Mortgage production defect rates fell into a range near record dataset lows in the last quarter of 2023, an Aces Quality Management trends report published Thursday found.

The fourth quarter saw the overall critical defect rate tick down to 1.53%, despite a challenging origination landscape. On a calendar year basis, the defect rate averaged 1.68%, a nearly 20% decline from 2022.

Improvements were seen in the credit and liabilities underwriting category, while income and employment remained as the most problematic for defects in the fourth quarter, followed by assets and borrower and mortgage eligibility, per the report.

Compared to the prior quarter, the share of total defects in the income and employment category increased to almost 37%. The percentage in the assets category increased to 17.29%.

The notable dip in the overall loan defect rate, marking five consecutive quarters of declines, can be explained by lenders "prioritizing loan quality in the current market to preserve as much revenue as possible," posits Trevor Gauthier, CEO of ACES.

"The market downturn led to operational staff cuts for many lenders, and those reductions certainly impacted QC departments. Lenders' ability to consistently drive down their critical defects in that environment speaks to the power of ACES to help lenders manage loan quality and mitigate risk in any environment," Gauthier said in a press release.

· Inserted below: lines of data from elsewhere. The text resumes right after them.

| Crystal | Space group | System | Theory | Remark | Result | expt. |
|---|---|---|---|---|---|---|
| Ti3IrSi4 | Pm | Zn substituting for Si (site 1 of 4), 1 in 16 | PBEsol | - | a 4.912 Å; lattice constant b 3.768 Å; c 6.126 Å; mean dopant-site bond length (CN = 9) 2.574 Å; volumetric strain based on volume per atom 0.296 % | - |
| NiAs-type CrSb | P63/mmc | - | PBE | - | density of states within about 0.2 eV of the Fermi energy 0.521 states/eV per atom; average electron speed at the Fermi level 4.928 10⁵ m/s; spin polarization near the Fermi level 30.75 %; maximum atom-resolved spin moment 3.151 μ_B | ordered moment 2.7 μB (for Cr, 298 K, neutron diffraction) |
| Ga₃P₂As | P3m1 | - | HSE06@PBE | - | calculated maximum gap around the Fermi energy 2.058 eV; calculated energy of the lowest unoccupied state relative to the highest occupied state 2.058 eV | - |
| IrO₂ (iridium oxide) | P4₂/mnm | P_O, 1/16 substitution | SevenNet-0 (machine-learned potential) | - | substitution energy 3.4 eV | - |
| InGaBN3 | P63/m | - | LDA | - | CBM effective mass 0.38 mₑ | - |
| CrGe₂Se₂S | Immm | - | PBEsol | doubtful: the cell and its end members may not have kept one structure | energy of mixing ΔE_mix (reference states: CrGe₂Se₃ and CrGe₂S₃, both in space group Immm) 14.66 meV/atom | - |
| InGaSe₂ | P-3m1 | free-standing 2D crystal, 1 ML | LDA | doubtful | E_vac − E_VBM 6.3 eV | - |
| Sb₂SeTe₂ | Pm | - | PBE | - | enthalpy of formation -0.2 eV atom⁻¹ | - |
| WMoC | Pnc2 | - | r²SCAN | - | enthalpy of formation -0.1 eV atom⁻¹ | - |
| In₂AlNP₂ | P3m1 | neutral V_Al, cell size N_atoms = 24 | HSE06 | doubtful | total magnetic moment per cell 0.500 μ_B; maximum atom-resolved spin moment 0.057 μ_B | - |
| WSeTe | P6₃mc | free-standing 2D crystal, 2-layer stack | PBE | doubtful | E_vac − E_VBM 5.3 eV | - |
| Y2PdNiBi2 | R3m | Au substituting for Ni, 1 in 4 | MACE-MPA-0+D3(BJ) (machine-learned potential) | - | substitution energy 0.0 eV | - |
| 4H-silicon carbide (10-10) surface | - | 10.7 Å layer with hydrogen surface passivation | PET-OMat-S (machine-learned potential) | - | surface energy γ relative to the bulk crystal and gas-phase H₂ -0.168 J m⁻² | - |
| GaAlN₂ | Pm | - | HSE06@PBE | - | calculated maximum gap around the Fermi energy 4.296 eV; calculated energy of the lowest unoccupied state relative to the highest occupied state 4.296 eV | - |
| 1T-niobium disulfide | P-3m1 | - | optB88-vdW | - | density of states within about 0.4 eV of the Fermi energy 0.554 states/eV per atom; maximum phonon frequency at Γ (simulation cell) 382.6 cm-1 | - |
| CdSbS2Br | C2/m | - | r2SCAN+D3(BJ) | - | calculated maximum gap around the Fermi energy 1.905 eV; calculated energy of the lowest unoccupied state relative to the highest occupied state 1.905 eV | - |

Though a decline in the yearly defect rate seems at odds with reported spikes in five of the nine defect categories tracked in 2023, ACES explains drops in the credit, legal, insurance and loan documentation categories pushed the overall yearly rate downwards.

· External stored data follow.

First-principles data

[GFN1-xTB (tight binding)] hexagonal Mo2WTaSe8 (#187) (remark: doubtful: it relaxed to a cell whose proportions differ from the given one's by over 8%): mean density of states in a window of roughly ±0.4 eV centred on EF = 0.367 states/eV per atom
[DFT-r2SCAN] monoclinic Cd7Se6Te (#12): mean density of states in a window of roughly ±0.4 eV centred on EF = 0.161 states/eV per atom
[DFT-HSE06] orthorhombic Sn3Ag3Y3SrBa2 (#44): mean density of states in a window of roughly ±0.4 eV centred on EF = 0.454 states/eV per atom
[MGGAC] HfPdFeGa (I-4m2), +3.6% shear strain between [001] and [110]: mean density of states in a window of roughly ±0.4 eV centred on EF = 0.526 states/eV per atom, largest single-site spin moment (m_max) = 1.915 μ_B
[r2SCAN+rVV10] tetragonal In8CuAgNi2 (#89): mean density of states in a window of roughly ±0.4 eV centred on EF = 0.413 states/eV per atom
[HSEsol] PbSn2HgSe4 (Cmmm) (remark: doubtful): mean density of states in a window of roughly ±0.4 eV centred on EF = 0.110 states/eV per atom
[vdW-DF2] Nb3MoAl4 (P-1): mean density of states in a window of roughly ±0.4 eV centred on EF = 0.714 states/eV per atom
[DFT-r2SCAN] orthorhombic CuCaSrO2F2 (#63), at the lattice parameters of SrPbCuO2F2: mean density of states in a window of roughly ±0.4 eV centred on EF = 0.108 states/eV per atom, arithmetic mean of the Voigt and Reuss shear moduli = 41.48 GPa, Young's modulus E in the Hill approximation = 103.8 GPa, Poisson's ratio νH in the Hill approximation = 0.251, polycrystalline P-wave velocity = 5.449 km s⁻¹, polycrystalline transverse sound velocity = 3.140 km s⁻¹
[WC] orthorhombic SnIn5Ru6 (#65), +2% equibiaxial strain in (001): mean density of states in a window of roughly ±0.4 eV centred on EF = 1.001 states/eV per atom
[DFT-PBEsol] triclinic Pt3PdLa4Si4 (#1), C2 site ordering: mean density of states in a window of roughly ±0.4 eV centred on EF = 0.667 states/eV per atom
[DFT-r2SCAN] monoclinic Ta2AlTiO8 (#3): mean density of states in a window of roughly ±0.4 eV centred on EF = 0.195 states/eV per atom, spin polarization around the Fermi energy = 72.85 %, largest single-site spin moment (m_max) = 0.730 μ_B
[OFR2] orthorhombic CoNbGe (#62): mean density of states in a window of roughly ±0.4 eV centred on EF = 0.599 states/eV per atom
[r2SCAN-L] monoclinic Si5Te6 (#12), at the lattice parameters of Si5Se6: mean density of states in a window of roughly ±0.4 eV centred on EF = 0.332 states/eV per atom
[BLYP] tetragonal Al4NiCo5Ti2 (#139), +1.5% [001] uniaxial strain, lateral dimensions fixed: mean density of states in a window of roughly ±0.4 eV centred on EF = 0.696 states/eV per atom
[SCAN] W2Pt2AlCu (P21/m): mean density of states in a window of roughly ±0.4 eV centred on EF = 0.494 states/eV per atom
[rVV10] NbPt4Se8Te2 (P3m1): mean density of states in a window of roughly ±0.4 eV centred on EF = 0.390 states/eV per atom, arithmetic mean of the Voigt and Reuss shear moduli = 25.85 GPa, Young's modulus E in the Hill approximation = 65.63 GPa, elastic stiffness constant C11 = 134.2 GPa, elastic stiffness constant C12 = 44.46 GPa, elastic stiffness constant C13 = 30.51 GPa
[SCAN+rVV10] monoclinic Bi2In8AsP3 (#6): mean density of states in a window of roughly ±0.4 eV centred on EF = 0.341 states/eV per atom
[OFR2] AgSnBi (P-43m): mean density of states in a window of roughly ±0.4 eV centred on EF = 0.528 states/eV per atom
[DFT-PBEsol] tetragonal Sn8GePb7 (#81), pressure: 1 GPa: mean density of states in a window of roughly ±0.4 eV centred on EF = 0.194 states/eV per atom
[DFT-PBEsol] tetragonal Mn5ZrHf4 (#123), spin-paired calculation (remark: doubtful): mean density of states in a window of roughly ±0.4 eV centred on EF = 1.489 states/eV per atom
[DFT-PBEsol] Zr3Bi2P (Cmcm): mean density of states in a window of roughly ±0.4 eV centred on EF = 0.556 states/eV per atom, arithmetic mean of the Voigt and Reuss shear moduli = 65.45 GPa, Young's modulus E in the Hill approximation = 164.0 GPa, Poisson's ratio νH in the Hill approximation = 0.253, polycrystalline P-wave velocity = 4.659 km s⁻¹, polycrystalline transverse sound velocity = 2.680 km s⁻¹
[DFT-PBEsol] orthorhombic SnAl2GaRhSc3Ge (#46): mean density of states in a window of roughly ±0.4 eV centred on EF = 0.359 states/eV per atom, total energy with respect to the Pm-ordered phase = 2.320 meV/atom
[TM] orthorhombic Nb4Ti2ZrHfGe4 (#38), pressure: 16 GPa: mean density of states in a window of roughly ±0.4 eV centred on EF = 0.497 states/eV per atom
[r2SCAN+SOC] hexagonal TiZr3Sb4 (#187), ordered, space group P-6m2, 0% unlike pairs: mean density of states in a window of roughly ±0.4 eV centred on EF = 0.555 states/eV per atom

The company's post-closing review process categorizes file errors using the Fannie Mae defect taxonomy. Defects are indicators, but not necessarily proof, of fraud.

The credit category improved the most year-over-year, declining by 26.56%, followed by 22.59% in legal and 18.89% in insurance. Loan documentation defects improved slightly by 0.97%, the report said.

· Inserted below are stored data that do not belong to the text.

{"formula": "V_O defect in amorphous InGaZnO4 with a low density of 5.24 g/cm³", "case": "mean over samples, EF = E_CBM, vs. ½O2", "xc": "hybrid DFT (HSE06)", "remark": "a learned potential made the glass; not checked against measurements", "E_f + Em (lowest formation energy, long-range migration barrier), q = +2 [eV]": 4.08}
{"formula": "interstitial hydrogen in amorphous indium gallium zinc oxide (In:Ga:Zn = 3:1:1)", "case": "mean over samples, EF = E_CBM, vs. ½H2", "xc": "hybrid DFT (HSE06)", "remark": "a learned potential made the glass; the activation energy is too high, to judge by measurements", "E_f + Em (lowest formation energy, long-range migration barrier), q = +1 [eV]": 0.03}
{"formula": "an O vacancy in amorphous In-Ga oxide (In:Ga = 3:1)", "case": "180-atom sample no. 3, Fermi level at the conduction band minimum, against ½O2", "xc": "DD-PBE0", "remark": "a learned potential made the glass; not checked against measurements", "E_f + Em (lowest formation energy, long-range migration barrier), q = +2 [eV]": 3.64}
{"formula": "V_O in amorphous In-Ga-Zn-O (In:Ga:Zn = 1:3:6 at. ratio)", "case": "154-atom model no. 3, EF = E_CBM, chemical potential from ½O2", "xc": "HISS", "remark": "a learned potential made the glass; not checked against measurements; the highest saddle's energy is only estimated", "E_f + Em (lowest formation energy, long-range migration barrier), q = +2 [eV]": 5.57}
{"formula": "oxygen vacancy (V_O) in amorphous indium gallium oxide with In:Ga = 1:1", "case": "180-atom model no. 2, EF = E_CBM, chemical potential from ½O2", "xc": "HISS", "remark": "a learned potential made the glass; not checked against measurements; corrected for the glass's own relaxation", "E_f + Em (lowest formation energy, long-range migration barrier), q = +2 [eV]": 4.60}
{"formula": "oxygen vacancy (V_O) in amorphous gallium zinc oxide with Ga:Zn = 5:1", "case": "174-atom model no. 6, EF = E_CBM, chemical potential from ½O2", "xc": "hybrid DFT (HSE06)", "remark": "a learned potential made the glass; not checked against measurements", "E_f + Em (lowest formation energy, long-range migration barrier), q = +2 [eV]": 5.42}
{"formula": "H_i in a-In-Zn-O (In:Zn = 1:2)", "case": "156-atom model no. 3, EF = E_CBM, chemical potential from ½H2", "xc": "DD-PBE0", "remark": "a learned potential made the glass; the activation energy is too high, to judge by measurements", "E_f + Em (lowest formation energy, long-range migration barrier), q = +1 [eV]": 0.38}
{"formula": "H_i in a-Ga-Zn-O (Ga:Zn = 2:1)", "case": "168-atom model no. 6, EF = E_CBM, chemical potential from ½H2", "xc": "HISS", "remark": "a learned potential made the glass; the activation energy is too high, to judge by measurements", "E_f + Em (lowest formation energy, long-range migration barrier), q = +1 [eV]": 1.58}
{"formula": "H_i in a-In-Ga-O (In:Ga = 1:5)", "case": "180-atom model no. 2, EF = E_CBM, chemical potential from ½H2", "xc": "HISS", "remark": "a learned potential made the glass; the activation energy is too high, to judge by measurements", "E_f + Em (lowest formation energy, long-range migration barrier), q = +1 [eV]": 1.32}
{"formula": "V_O in amorphous In-Ga-Zn-O (In:Ga:Zn = 2:1:2 at. ratio)", "case": "161-atom model no. 2, EF = E_CBM, chemical potential from ½O2", "xc": "DFT (r2SCAN)", "remark": "a learned potential made the glass; not checked against measurements", "E_f + Em (lowest formation energy, long-range migration barrier), q = +2 [eV]": 2.92}
{"formula": "V_O in amorphous In-Ga-Zn-O (In:Ga:Zn = 5:1:3 at. ratio)", "case": "168-atom model no. 6, EF = E_CBM, chemical potential from ½O2", "xc": "DD-PBE0", "remark": "a learned potential made the glass; not checked against measurements", "E_f + Em (lowest formation energy, long-range migration barrier), q = +2 [eV]": 3.29}
{"formula": "oxygen vacancy (V_O) in amorphous gallium zinc oxide with Ga:Zn = 1:2", "case": "mean over samples, EF = E_CBM, vs. ½O2", "xc": "hybrid DFT (HSE06)", "remark": "a learned potential made the glass; not checked against measurements", "E_f + Em (lowest formation energy, long-range migration barrier), q = +2 [eV]": 4.66}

Federal Housing Administration-insured mortgages made up 23.86% of the file reviews in the fourth quarter and constituted 43.40% of critical defects. Conventional loans were 59.37% of reviews, and 47.17% of defects. Veterans Affairs-guaranteed loans were 14.36% of the quality checks but just 7.55% of the errors.

"Building on the gains made in late 2022, mortgage lenders improved loan quality in both Q4 2023 and for the year overall," said ACES Executive Vice President Nick Volpe. "However, persistent adversity in the form of interest rates and affordability challenges only emphasizes the need for lenders to remain vigilant and protect the integrity of existing loan production."